* _Task to complete_
Reproduce each line from the first in the data through the line that contains "energy relative to" exactly; give nothing else.

Dataset entries:
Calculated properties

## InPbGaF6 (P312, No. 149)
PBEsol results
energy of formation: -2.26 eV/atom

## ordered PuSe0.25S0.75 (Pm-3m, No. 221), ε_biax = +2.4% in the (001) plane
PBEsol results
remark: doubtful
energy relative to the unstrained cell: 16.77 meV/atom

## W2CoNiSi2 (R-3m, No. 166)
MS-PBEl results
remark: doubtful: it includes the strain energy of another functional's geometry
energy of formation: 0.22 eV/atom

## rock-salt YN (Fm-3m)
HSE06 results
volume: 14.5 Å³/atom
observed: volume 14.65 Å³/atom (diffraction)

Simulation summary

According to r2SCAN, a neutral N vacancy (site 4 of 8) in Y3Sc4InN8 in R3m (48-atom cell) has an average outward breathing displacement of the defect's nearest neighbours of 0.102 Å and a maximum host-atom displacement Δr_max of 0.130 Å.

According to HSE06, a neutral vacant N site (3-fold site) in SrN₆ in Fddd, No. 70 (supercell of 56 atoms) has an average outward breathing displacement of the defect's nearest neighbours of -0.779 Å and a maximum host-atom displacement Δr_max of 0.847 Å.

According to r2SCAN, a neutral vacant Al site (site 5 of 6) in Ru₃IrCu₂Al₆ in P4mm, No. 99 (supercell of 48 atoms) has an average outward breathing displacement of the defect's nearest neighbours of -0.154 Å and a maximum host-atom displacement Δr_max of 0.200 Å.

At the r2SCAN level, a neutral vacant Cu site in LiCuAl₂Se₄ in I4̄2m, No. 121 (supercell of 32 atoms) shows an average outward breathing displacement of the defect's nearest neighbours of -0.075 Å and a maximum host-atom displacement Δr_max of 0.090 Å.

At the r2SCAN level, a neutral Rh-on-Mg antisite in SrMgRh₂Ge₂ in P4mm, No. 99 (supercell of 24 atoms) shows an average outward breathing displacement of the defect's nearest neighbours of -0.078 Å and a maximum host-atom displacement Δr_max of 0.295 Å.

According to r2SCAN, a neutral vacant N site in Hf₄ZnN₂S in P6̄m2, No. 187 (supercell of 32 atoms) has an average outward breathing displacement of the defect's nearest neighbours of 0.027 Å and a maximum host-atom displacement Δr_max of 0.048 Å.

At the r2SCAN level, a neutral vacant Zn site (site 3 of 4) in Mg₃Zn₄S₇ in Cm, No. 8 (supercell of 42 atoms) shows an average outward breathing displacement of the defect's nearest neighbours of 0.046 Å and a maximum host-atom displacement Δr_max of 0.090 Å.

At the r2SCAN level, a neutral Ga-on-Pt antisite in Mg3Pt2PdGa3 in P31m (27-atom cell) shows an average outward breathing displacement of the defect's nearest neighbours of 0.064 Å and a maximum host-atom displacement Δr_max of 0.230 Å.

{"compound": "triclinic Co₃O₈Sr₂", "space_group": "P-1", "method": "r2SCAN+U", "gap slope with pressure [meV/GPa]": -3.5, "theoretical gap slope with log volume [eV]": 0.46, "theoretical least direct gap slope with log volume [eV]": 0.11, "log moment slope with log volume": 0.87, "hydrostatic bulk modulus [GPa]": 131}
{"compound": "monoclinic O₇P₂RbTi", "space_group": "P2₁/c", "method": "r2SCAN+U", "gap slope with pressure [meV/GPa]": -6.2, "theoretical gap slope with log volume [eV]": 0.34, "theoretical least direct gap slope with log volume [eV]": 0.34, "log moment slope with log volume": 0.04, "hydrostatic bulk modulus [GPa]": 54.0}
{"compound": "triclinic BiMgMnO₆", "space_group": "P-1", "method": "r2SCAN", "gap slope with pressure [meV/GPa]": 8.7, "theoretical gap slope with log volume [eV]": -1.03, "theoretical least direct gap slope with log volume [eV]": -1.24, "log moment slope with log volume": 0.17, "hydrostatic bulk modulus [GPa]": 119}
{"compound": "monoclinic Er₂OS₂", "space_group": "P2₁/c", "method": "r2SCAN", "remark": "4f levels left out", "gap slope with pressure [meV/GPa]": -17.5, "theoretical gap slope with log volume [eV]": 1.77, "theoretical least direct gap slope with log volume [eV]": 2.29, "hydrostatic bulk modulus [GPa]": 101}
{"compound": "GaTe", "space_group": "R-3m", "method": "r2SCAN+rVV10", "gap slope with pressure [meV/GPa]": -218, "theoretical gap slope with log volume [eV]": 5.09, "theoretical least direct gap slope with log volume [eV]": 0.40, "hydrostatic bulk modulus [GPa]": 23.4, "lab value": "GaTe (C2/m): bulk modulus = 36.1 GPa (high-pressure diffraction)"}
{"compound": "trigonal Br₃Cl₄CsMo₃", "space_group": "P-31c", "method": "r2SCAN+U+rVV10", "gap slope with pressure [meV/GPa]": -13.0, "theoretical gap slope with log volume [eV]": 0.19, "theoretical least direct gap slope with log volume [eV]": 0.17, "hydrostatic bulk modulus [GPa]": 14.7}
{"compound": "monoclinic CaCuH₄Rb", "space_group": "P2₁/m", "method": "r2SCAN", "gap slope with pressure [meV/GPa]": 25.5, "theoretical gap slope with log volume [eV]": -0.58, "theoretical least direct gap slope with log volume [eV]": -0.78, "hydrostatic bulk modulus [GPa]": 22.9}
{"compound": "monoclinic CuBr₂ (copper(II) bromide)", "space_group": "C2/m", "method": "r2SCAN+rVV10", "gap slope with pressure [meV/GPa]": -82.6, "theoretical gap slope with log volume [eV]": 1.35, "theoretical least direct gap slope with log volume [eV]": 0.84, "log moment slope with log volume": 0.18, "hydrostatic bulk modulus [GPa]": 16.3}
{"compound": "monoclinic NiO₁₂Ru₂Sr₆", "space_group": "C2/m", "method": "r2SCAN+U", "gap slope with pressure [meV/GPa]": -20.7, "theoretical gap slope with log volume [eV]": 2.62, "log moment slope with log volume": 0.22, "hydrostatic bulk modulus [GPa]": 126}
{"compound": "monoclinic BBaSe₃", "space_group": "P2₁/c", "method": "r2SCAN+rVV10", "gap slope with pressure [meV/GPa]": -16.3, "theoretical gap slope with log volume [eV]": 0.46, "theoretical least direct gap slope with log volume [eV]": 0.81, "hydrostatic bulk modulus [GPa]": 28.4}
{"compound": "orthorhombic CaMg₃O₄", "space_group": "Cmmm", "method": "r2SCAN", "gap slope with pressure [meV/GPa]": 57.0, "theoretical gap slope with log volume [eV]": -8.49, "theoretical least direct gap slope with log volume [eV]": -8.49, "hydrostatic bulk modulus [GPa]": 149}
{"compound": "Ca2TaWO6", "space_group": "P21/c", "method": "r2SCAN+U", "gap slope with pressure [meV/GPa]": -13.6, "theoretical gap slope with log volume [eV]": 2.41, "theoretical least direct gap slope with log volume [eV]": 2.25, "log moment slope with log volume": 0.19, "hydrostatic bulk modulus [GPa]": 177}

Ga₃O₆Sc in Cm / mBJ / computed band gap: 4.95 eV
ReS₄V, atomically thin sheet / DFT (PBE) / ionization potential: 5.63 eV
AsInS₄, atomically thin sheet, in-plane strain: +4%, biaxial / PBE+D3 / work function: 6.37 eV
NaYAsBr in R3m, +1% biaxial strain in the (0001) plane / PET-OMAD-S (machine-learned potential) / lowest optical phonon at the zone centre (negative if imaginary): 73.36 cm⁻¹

* _Answer for this exercise_
Calculated properties

## InPbGaF6 (P312, No. 149)
PBEsol results
energy of formation: -2.26 eV/atom

## ordered PuSe0.25S0.75 (Pm-3m, No. 221), ε_biax = +2.4% in the (001) plane
PBEsol results
remark: doubtful
energy relative to the unstrained cell: 16.77 meV/atom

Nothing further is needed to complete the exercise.